A blog formerly known as Bookishness / By Charles Matthews

"Dazzled by so many and such marvelous inventions, the people of Macondo ... became indignant over the living images that the prosperous merchant Bruno Crespi projected in the theater with the lion-head ticket windows, for a character who had died and was buried in one film and for whose misfortune tears had been shed would reappear alive and transformed into an Arab in the next one. The audience, who had paid two cents apiece to share the difficulties of the actors, would not tolerate that outlandish fraud and they broke up the seats. The mayor, at the urging of Bruno Crespi, explained in a proclamation that the cinema was a machine of illusions that did not merit the emotional outbursts of the audience. With that discouraging explanation many ... decided not to return to the movies, considering that they already had too many troubles of their own to weep over the acted-out misfortunes of imaginary beings."
--Gabriel García Márquez, One Hundred Years of Solitude

Sunday, October 22, 2023

Unfriended (Levan Gabriadze, 2014)

Shelley Hennig in Unfriended

Cast: Shelley Hennig, Moses Storm, Renee Olsted, Will Peltz, Jacob Wysocki, Courtney Halverson, Heather Sossaman. Screenplay: Nelson Greaves. Cinematography: Adam Sidman. Production design: Heidi Koleto. Film editing: Parker Laramie, Andrew Wesman. 
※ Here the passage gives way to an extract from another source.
Formula & Case & Theory & Remark & O 1s binding energy shift in the initial-state approximation, relative to the O mean in the pristine film [eV] & Initial-state O 1s core-level binding energy shift relative to the same atom in the defect-free structure [eV] \\
\hline
a-InGaZnO$_{4}$ & O atom (bonded to 1 In, 2 Ga and 1 Zn; 3.88 Å from the defect) at interstitial H (charge +1; as a hydroxyl; nearest metals Ga at 2.5 Å, In at 2.7 Å, In at 2.8 Å, Ga at 3.1 Å and In at 3.1 Å) & DFT (r2SCAN) & not checked against measurements; a learned potential made the glass; without the cell's charged background, about 0.2 eV higher per unit of positive charge; with the core hole its sign may differ & 0.02 & 0.09 \\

If physical space can be haunted, it stands to reason -- or at least the kind of reason one can bring to such things -- that cyberspace can be too. That's the premise cleverly articulated in Unfriended, a teen horror movie that takes place entirely on a computer screen. The computer belongs to Blaire (Shelley Hennig), a teenager who uses it to communicate via Skype sessions with her boyfriend, Mitch (Moses Storm). We see her first online with Mitch in a makeout session in which they vow to wait until prom night to go all the way. Then they're joined by other friends: Jess (Renee Olsted), Adam (Will Peltz), Ken (Jacob Wysocki), and Val (Courtney Halverson). They exchange the usual taunts and gossip and dirty jokes until they notice that the avatar of another person has appeared on their screens. Who is this lurker and what do they want? To cut to the chase, it turns out to be Laura Barns (Heather Sossaman), who committed suicide a year ago to the day. Anniversaries of deaths, as we know from other horror movies like I Know What You Did Last Summer (Jim Gillespie, 1997), are not to be ignored. Laura is back for revenge on those who posted the videos of her getting drunk and soiling herself that drove her to take her life. And so she wreaks her revenge, not only eliciting the guilty secrets of the others on the computer screen -- Blaire, for example, who has just promised to give her virginity to Mitch, has already lost it to Adam -- but also killing them one by one as the rest watch. The technique of telling the story is interesting, and the actors are up to the challenge of going crazy with terror. But the characters elicit no sympathy and the pacing lags enough that you can't help asking why they don't just shut down their computers and go for help instead of, for example, Googling for solutions. It's also a movie that works better on one's own computer screen than on either a TV or theater screen where the various windows and text boxes opening and closing are hard to read and follow. A sequel, Unfriended: Dark Web (Stephen Susco, 2018), was a flop.